I was born in the era of personal computers, and as such the public school systems where I was raised, about twenty years after computers had clearly become relevant, decided that teaching kids to type was something important. I was required to take a typing class in the sixth grade, a basic computer usage course (really just more typing) in the eighth grade, and there was another typing class in high school that I was supposed to take but that I finagled my way out of. It was the sixth grade typing class that really stuck with me. It was the least useful, but, instead of computers (I don’t think my middle school got their pile of free Macintoshes until I was in the seventh grade) we used IBM Selectric typewriters. Maybe my love for antiquated technology was already beginning to develop at the time, but, whatever the reason, I liked the crazy things. There was something about that marriage of the electric and the mechanical that appealed to me.
IBM, either from an understanding of people’s love for familiarity or simply out of the habit of making typewriters, fashioned their earlier keyboards after their electric typewriters. Some of these beasts can still be found in service today. While many companies, like Sun and SGI, created keyboards that, though still made with metal springs, had a somewhat softer touch, IBM kept doing the thing they do and made keyboards with keys that click loudly both when depressed and released and that could survive in a war zone. I don’t know if anyone has actually stopped a bullet with an IBM keyboard, but they look and feel like they could at least give bullets a good fight. Though the rugged aspect of these keyboards appeals to me, I’ve never before joined the Model-M cult mostly out of an aversion to the noise. I try to avoid the modern “quiet” keyboards and their rubber domes due to their inability to survive any of my annual spill incidents or even five or so unmolested years, I usually use the softer style of old keyboards with a 101-key Gateway—pulled from my family’s 286 years ago—at home and an old granite-colored SGI keyboard at work. They aren’t loud, but they’re still comfortable, they occasionally make interesting conversation pieces and they lack those windows keys that confused me so much on their debut and interrupted so many games of Commander Keen.

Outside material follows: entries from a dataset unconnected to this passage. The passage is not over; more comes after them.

Formula; Space group; Functional; Result
As1 Ca2 N1 Ni1; P4/mmm, tetragonal; r²SCAN; "Ni 3d orbital occupancy per atom 8.6; E_F-referenced center of mass of the occupied Ni 3d partial DOS -2.07 eV; As 4s orbital occupancy per atom 1.8; E_F-referenced center of mass of the occupied As 4s partial DOS -10.22 eV; As 4p orbital occupancy per atom 4.6; E_F-referenced center of mass of the occupied As 4p partial DOS -2.06 eV"
Cu2 Te3 Ti1; C2/m, monoclinic; r²SCAN; "C11 91.6 GPa; C12 27.5 GPa; C13 18.6 GPa; C22 97.8 GPa; C23 32.7 GPa; C33 81.8 GPa"
Al1 Ca2 Pt2 Zn1; Ibam, orthorhombic; r²SCAN; calculated band-gap energy 0.00 eV
Co2 Rh1 Ta2; P4/mbm, tetragonal; r²SCAN; "Ta 5d orbital occupancy per atom 4.0; E_F-referenced center of mass of the occupied Ta 5d partial DOS -2.88 eV; Co 3d orbital occupancy per atom 7.9; E_F-referenced center of mass of the occupied Co 3d partial DOS -2.17 eV; Rh 4d orbital occupancy per atom 8.2; E_F-referenced center of mass of the occupied Rh 4d partial DOS -2.56 eV"
Ta3AsS3; P63/m; r²SCAN; "ε_2^inter(3 eV) 9.2; ε_2^inter(5 eV) 8.7"
CmO2; Fm-3m, cubic; r²SCAN; "ε_2^inter(0.5 eV) 13; ε_2^inter(0.75 eV) 3.5; ε_2^inter(1 eV) 4.3; ε_2^inter(1.25 eV) 1.6; ε_2^inter(1.5 eV) 0.65; ε_2^inter(2 eV) 3.2"
FrScF4; Cmcm; r²SCAN; "hole effective mass along a 4.1 mₑ; hole effective mass along c 6.1 mₑ; effective mass of holes in the b direction 8.7 mₑ"
Ir1 Mg1 Pt1 Zr1; I-4m2, tetragonal; r²SCAN; density of electronic states at ε_F 0.25 per eV per atom
K6Br2Cl3F; C2/m; r2SCAN+rVV10; "electron m* at 21° relative to the a–b plane normal 0.45 mₑ; electron effective mass along b 0.47 mₑ; conduction-band effective mass along the [10−1] axis 0.47 mₑ"
Fe2 Pd6 Ti1; Fmmm, orthorhombic; r²SCAN; "maximum ρλ over the transport axes 16.7 ×10⁻¹⁶ Ω m²; transport spin polarization 12 %"
Br2 S1 Sr2; P-3m1, trigonal; r2SCAN+rVV10 shifted to the HSE06 gap; "photon energy hν at the 1 per micron onset of direct absorption 5.00 eV; calculated absorption threshold measured from the band-gap energy 0.45 eV; photon energy hν at the 10 per micron onset of direct absorption 5.14 eV; α at 589 nm (direct transitions only) 0.00 per μm; maximum theoretical PV efficiency for a 0.5-micrometer-thick absorber (direct absorption only) 0.0 %"
Bi1 C2 Hf4 P1; P-6m2, hexagonal; r²SCAN; "width of the hyperbolic frequency range 0.00 eV; ⟨ε_2^inter⟩ (800–2500 nm) 38"
Cu1 In1 Sc1 Y1; F-43m, cubic; r²SCAN; "minimum Sc–Cu interatomic distance 3.06 angstrom; minimum Y–Cu interatomic distance 3.06 angstrom; minimum Y–In interatomic distance 3.06 angstrom"
Na4Ge2S5; P-1; r2SCAN shifted to the HSE06 gap; "long-wavelength limit of the optical refractive index n_∞ 2.14; high-frequency dielectric constant 4.59; refractive index n (λ = 589 nm) 2.25; optical birefringence (λ → ∞) 0.113; birefringence value (Δn) at λ = 589 nm 0.116; reciprocal dispersive power 14"
Cs2 O12 Po3 Ti1; R-3m, rhombohedral; r²SCAN; "conduction-band density-of-states effective mass 0.45 mₑ; conduction-band effective DOS at 300 K 7.6e+18 cm⁻³; energy separation between the two lowest conduction bands 2.16 eV; m_h 5.0 mₑ; valence-band density-of-states effective mass 10 mₑ; effective valence band density of states (300 K) 8.1e+20 cm⁻³"
C11H6O3; C2/c, monoclinic; r2SCAN+rVV10; calculated band-gap energy 2.92 eV
F4 La2 S1; P42/mnm, tetragonal; HSE; calculated band-gap energy 5.17 eV
RbFe3(SeO4)2(OH)6; R-3m; r2SCAN+U; conduction-band effective mass 7.20 mₑ
Fe4 Ni1 Rh1; C2/m, monoclinic; r²SCAN; density of electronic states at ε_F 0.80 per eV per atom
Cu4ZrTe4; I-42m; r2SCAN+rVV10; "mean Bader atomic volume of copper 16.7 Å3; mean Bader atomic volume of zirconium 15.2 Å3; mean Bader atomic volume of tellurium 34.4 Å3"
Gd2Co2I; P-6m2; r²SCAN; "mean atoms-in-molecules (AIM) charge on Gd 1.43 e; mean atoms-in-molecules (AIM) charge on Co -1.00 e; mean atoms-in-molecules (AIM) charge on I -0.86 e"
Bi1 O3 Sb1; Pnnm, orthorhombic; r2SCAN+rVV10; "Bi 6s orbital occupancy per atom 1.6; barycentre of the filled part of the Bi 6s band referenced to the valence band edge E_v -8.26 eV; Bi 6p orbital occupancy per atom 1.5; barycentre of the filled part of the Bi 6p band referenced to the valence band edge E_v -3.36 eV; Sb 5s orbital occupancy per atom 1.5; barycentre of the filled part of the Sb 5s band referenced to the valence band edge E_v -5.77 eV"
RhIr4; R-3m; r²SCAN; "ε′(633 nm) -25; absorptive part ε_2 of the complex permittivity for 633 nm light 38"
Br2 Cd1 Cl2 Na2; Cmmm, orthorhombic; r2SCAN with spin–orbit coupling; "valence-band spin splitting 0.00 meV; valence-band spin-splitting coefficient α 0.00 eV Å; spin splitting Δ_CB 0.00 meV; spin-splitting parameter α of the conduction band 0.00 eV Å"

Though IBM has ceased to make them, new Model-M keyboards are still available from Unicomp. Unicomp also sells some of the more obscure IBM parts, like point-of-sale input devices and that one keyboard that had a telephone attached, but, more interesting to me, they’ve recently started listing a keyboard with APL keycaps, making it available to people who don’t have an IBM part number catalog handy. I don’t know APL, but I find a language that uses its own character set oddly attractive for some reason. I had a need for a new keyboard, and noise is less of a factor now that I live alone, so I handed over a sack with a dollar sign on it and bought a 101-key buckling spring keyboard with a 6-pin mini-din cable, removable keycaps and all sorts of weird symbols printed on the keys in orange. Even if I never end up learning APL, it’s a nice thing to have just for being really weird.

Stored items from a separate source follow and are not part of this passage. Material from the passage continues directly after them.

| compound | symmetry | theory | result | experiment |
|---|---|---|---|---|
| NaCa2N | R-3m | r2SCAN | density 1.80 g/cm³; cohesive energy 3.17 eV/atom; states at Fermi level 0.311 per eV per atom | - |
| tetragonal Sb₂As₂O₃Cl₆ | P4̄ | r2SCAN+rVV10 | density 3.08 g/cm³; energy above competing phases 53 meV/atom; cohesive energy 3.29 eV/atom | - |
| orthorhombic antimonyl chloride | Pnma | r2SCAN+rVV10 | density 4.19 g/cm³; energy above competing phases 37 meV/atom; cohesive energy 3.62 eV/atom | SbOCl (P21/c): density 4.31 g/cm³ |
| hexagonal NbBeB | P6̄m2 | r2SCAN | density 6.20 g/cm³; energy above competing phases -71 meV/atom; cohesive energy 6.19 eV/atom; states at Fermi level 0.08 per eV per atom | - |
| garnet-type Ca₃Zn₃Te₂O₁₂ | - | r2SCAN | density 5.10 g/cm³; energy above competing phases -59 meV/atom; cohesive energy 4.57 eV/atom | - |
| LiSn | I41/amd | r2SCAN | density 4.94 g/cm³; cohesive energy 2.70 eV/atom; states at Fermi level 0.277 per eV per atom | - |
| BiCr3S6 | C2/m | r2SCAN | density 4.44 g/cm³; energy above competing phases 20 meV/atom; cohesive energy 3.92 eV/atom | - |
| trigonal LiLuZnF₆ | P312 | r2SCAN | density 5.59 g/cm³; energy above competing phases 38 meV/atom; cohesive energy 4.90 eV/atom | - |
| tetragonal CsZrF₅ | P4/m | r2SCAN+rVV10 | density 3.71 g/cm³; cohesive energy 5.39 eV/atom | - |
| cubic V₃AlC | Pm3̄m | PBEsol | density 5.18 g/cm³; states at Fermi level 1.47 per eV per atom | - |
| rhombohedral NaInSe₂ | R3̄m | r2SCAN+rVV10 | density 5.19 g/cm³; energy above competing phases -63 meV/atom; cohesive energy 3.31 eV/atom | - |
| cubic cesium hydride | Pm3̄m | r2SCAN+rVV10 | density 4.17 g/cm³; energy above competing phases -80 meV/atom; cohesive energy 1.86 eV/atom | CsH (Fm-3m): cohesive energy 82.7 kcal/mol, or 1.79 eV per atom (298 K); CsH (rock salt, Fm-3m): density 3.42 g/cm³ (direct determination) |
| ThCr2Si2-type SrPd₂Sb₂ | I4/mmm | r2SCAN | density 7.59 g/cm³; energy above competing phases 12 meV/atom; cohesive energy 3.83 eV/atom; states at Fermi level 0.36 per eV per atom | - |
| NaH | Fm-3m | r2SCAN | density 1.44 g/cm³; energy above competing phases -284 meV/atom | density 1.4 g/cm³ (rock-salt) |
| tetragonal lead tin fluoride | - | r2SCAN+rVV10 | density 7.12 g/cm³; energy above competing phases -6 meV/atom; cohesive energy 4.21 eV/atom | density 6.57 g/cm³ (tetragonal, X-ray density) |
| LiNbO3-type ZnGeO3 | R3c | r2SCAN | density 6.52 g/cm³; energy above competing phases 81 meV/atom; cohesive energy 4.47 eV/atom | - |
| ThReBN | P4/nmm | r2SCAN | density 13.14 g/cm³; energy above competing phases 62 meV/atom; cohesive energy 7.05 eV/atom; states at Fermi level 0.36 per eV per atom | - |
| TeO2 | P212121 | r2SCAN+D4 | density 5.75 g/cm³; energy above competing phases -60 meV/atom | TeO2 (phase not stated): density 5.91 g/cm³ (one of two forms listed, form not named) |
| triclinic SnWO₃F₂ | P1 | r2SCAN | density 5.90 g/cm³; energy above competing phases 48 meV/atom; cohesive energy 5.38 eV/atom | - |
| L12 MnNi₃ | - | r2SCAN | density 8.59 g/cm³; energy above competing phases -33 meV/atom; cohesive energy 4.50 eV/atom; states at Fermi level 0.44 per eV per atom | - |
| 6H hexagonal perovskite rubidium magnesium chloride | - | r2SCAN+rVV10 | density 2.87 g/cm³; energy above competing phases -10 meV/atom; cohesive energy 3.62 eV/atom | density 2.77 g/cm³ (6H, single crystal) |
| cubic NaPdTe | F4̄3m | r2SCAN | density 6.35 g/cm³; energy above competing phases 168 meV/atom; cohesive energy 3.05 eV/atom; states at Fermi level 0.64 per eV per atom | - |
| tetragonal Cu₄PS | P4/mmm | r2SCAN | density 6.32 g/cm³; energy above competing phases 40 meV/atom; cohesive energy 3.79 eV/atom; states at Fermi level 0.33 per eV per atom | - |
| rhombohedral Na₂NbVO₆ | R3 | PBEsol | density 3.94 g/cm³ | - |
| tetragonal PaPt₅Si | P4/mmm | PBEsol | density 17.62 g/cm³; states at Fermi level 0.54 per eV per atom | - |
| olivine-type Mg₂GeSe₄ | - | r2SCAN | density 4.32 g/cm³; energy above competing phases -15 meV/atom; cohesive energy 3.48 eV/atom | - |
| tetragonal Sc₂PdPt | P4/mmm | r2SCAN | density 9.13 g/cm³; energy above competing phases 20 meV/atom; cohesive energy 5.57 eV/atom; states at Fermi level 0.57 per eV per atom | - |
| CaSbS2I | C2/m | rev-vdW-DF2 | density 4.16 g/cm³; energy above competing phases 29 meV/atom | - |
| monoclinic PdZr₂Se₂S₂ | Pm | r2SCAN | density 5.49 g/cm³; energy above competing phases 36 meV/atom; cohesive energy 5.19 eV/atom | - |
| BaCoRuSb2 | I-4m2 | PBEsol | density 7.72 g/cm³; states at Fermi level 0.56 per eV per atom | - |
| orthorhombic Na₄CdO₃ | Imm2 | r2SCAN | density 3.49 g/cm³; energy above competing phases 18 meV/atom; cohesive energy 3.08 eV/atom | - |
| hexagonal CsHoS₂ | P6₃/mmc | r2SCAN+rVV10 | density 5.34 g/cm³; energy above competing phases -106 meV/atom | - |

The keycaps don’t change they keyboard’s behavior, of course, and I couldn’t find an APL keymap file, so I starting diving into the world of xkb myself to see what I could do. As you may know, I have a bit of a Unicode obsession: the ability to mix and match characters without having to choose your favorite 256 seems quite sensible to me, and I’ve dived into the world of X11 keymaps before, through xmodmap to make the most of the four accessible shift states and through the Multi_key definitions to open up a new world of accented characters based on the old DEC compose key mappings. Though I’ve been able to find very little on the original IBM 3270 terminal behavior, the best I can deduce from the keyboard itself is that it defines a second mode: when the APL button, Alt+F8, is pressed, an alternate keymap is activated, one composed of uppercase letters and peculiar symbols. Most of the goofy symbols could be accessed through my current four-level setup, but the lack of a lock would be hard on my shifting fingers, and some keys have symbols on the front, making an alternate keymap necessary for characters such as ? and ?. That’s how I discovered groups.

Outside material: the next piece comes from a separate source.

Simulation summary

(101) surface of α-cristobalite SiO$_{2}$ with a single-silanol density of 4.9 nm⁻², etch step (*O)2Si(OH)2 + HCOOH(g) → (*O)Si(OCHO)(OH)2 + *OH (HCOOH breaking the Si-O back bond; once the site has reacted with 1 H2O), 1.63 nm² cell | HSE06-D3(BJ)//r2SCAN+rVV10 with a CCSD(T) cluster correction (remark: not checked against measurements) | adsorption energy before reaction (negative if bound): -0.83 eV | reaction energy (from the separated reactants to the product): 0.06 eV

While I had previously thought of keys only in terms of four levels (none, Shift, Level3, Shift+Level3), xkb also provides groups that effectively add alternate columns to my four rows. The ISO-9995 key symbols, though not mapped by default to any keyboard position, provide a means of navigating these groups, and new keymaps can provide a means of access to these modifiers in addition to entire new key layouts. While I’ve so far used a second group to define the APL symbols on my goofy new keyboard, this new facility opens up a path to my personal grail, the universal keyboard. What new typing possibilities await?